Lee's belief that granting the right to vote to the freedman was a bad idea was widely shared, North and South. That can't be the reason Grant criticized Lee.
 
Thanks for starting this thread.
Like most, I grew up believing the Lee myth. It was only when I started learning more that I realized that post-war he was not the powerful, reconciliatory influence I had been taught, but rather a man embittered by his experience- though seldom expressing his feelings in public. A great source is the record of his testimony before the Joint Congressional Committee, on Reconstruction in February 1866 where, among other claims, he stated: "I have always been in favor of Emancipation- gradual emancipation."

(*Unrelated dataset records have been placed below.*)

dissociation of adsorbed Ir(CH3C(O)CHC(CH2)O) into adsorbed Ir and adsorbed CH3C(O)CHC(CH2)O on Al/Ir-terminated IrAl(110) by r²SCAN+rVV10//rev-vdW-DF2 (remark: the same calculation in rev-vdW-DF2 missed its lab check; an earlier saddle may be higher; the saddle is mainly another motion than the bond's breaking) -> activation barrier from the adsorbed reactant 1.36 eV
reaction Ni(CH3N(CH3)CH2CHN(CH3)CH3)* → Ni* + CH3N(CH3)CH2CHN(CH3)CH3* on Ni-terminated δ-Ni2Si(100) (axes b < a < c) by rev-vdW-DF2 (remark: this method missed its lab check) -> activation barrier from the adsorbed reactant 0.76 eV
surface reaction HCHO_ads → HCO_ads + H_ads on NiSi(111), Ni/Si termination by optB88-vdW//rev-vdW-DF2 (remark: the same calculation in rev-vdW-DF2 missed its lab check) -> activation barrier from the adsorbed reactant 0.95 eV, energy of the transition state relative to the gas-phase reactant -1.31 eV
reaction hfac* → CHC(CF3)O* + CF3CO* on Rh(211), hfac: hexafluoroacetylacetonate by rev-vdW-DF2 (remark: this method missed its lab check) -> activation barrier from the adsorbed reactant 0.82 eV
the reaction CCHCHCHC* → CCHCHCC* + H* on Al/Sc-terminated Al3Sc(111) by optB88-vdW//rev-vdW-DF2 (remark: the same calculation in rev-vdW-DF2 missed its lab check; a much lower path may exist) -> activation barrier from the adsorbed reactant 1.27 eV
formation of HfN* and I* from adsorbed HfNI on (100)-oriented HfN with Hf/N surface termination by RPBE//rev-vdW-DF2 (remark: the program warned about an electronic state; the saddle has no imaginary mode on a rigid slab; the saddle is mainly another motion than the bond's breaking) -> activation barrier from the adsorbed reactant 0.47 eV
TiCl4* → TiCl3* + Cl* on Si-terminated C54-TiSi2(111) with 17.6 Ti/nm² preadsorbed, 1.36 nm² cell by optB88-vdW//rev-vdW-DF2 (remark: the same calculation in rev-vdW-DF2 missed its lab check on clean surfaces' barriers; it may split as it lands; the program warned about an electronic state) -> activation barrier from the adsorbed reactant 0.16 eV
the reaction Ta(N(CH3)2)2N* → Ta(N(CH3)2)2* + N* on N-terminated ε-TaN(10-11) by rev-vdW-DF2 (remark: this method missed its lab check; the saddle has no imaginary mode on a rigid slab) -> activation barrier from the adsorbed reactant 1.62 eV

<U. S. Congress, Report of the Reconstruction Committee. (Washington, DC: Government Printing Office, 1866), p. 136.>
This was also the occasion when Lee absolved himself of his personal decision to support secession, by stating: "the act of Virginia, in withdrawing herself from the United States, carried me along as a citizen of Virginia, and that her laws and her acts were binding on me." <ibid, p. 133.>
Lee was by far the most influential man in the post-war south. He could have had far more impact in effecting reconciliation than anything later claimed by his biographers.
 
Did Lee ever comment on Grant’s plan to ship black people out of the US to Santo Domingo?

Since Grant didn't plan to ship anyone anywhere, Lee couldn't have commented on it; however, had Grant actually planned to ship black people to Santo Domingo, Lee would probably have applauded and may even have donated money to help it along. Lee commented that he would have liked to have seen all black folks shipped out of Virginia and replaced by workers from Europe.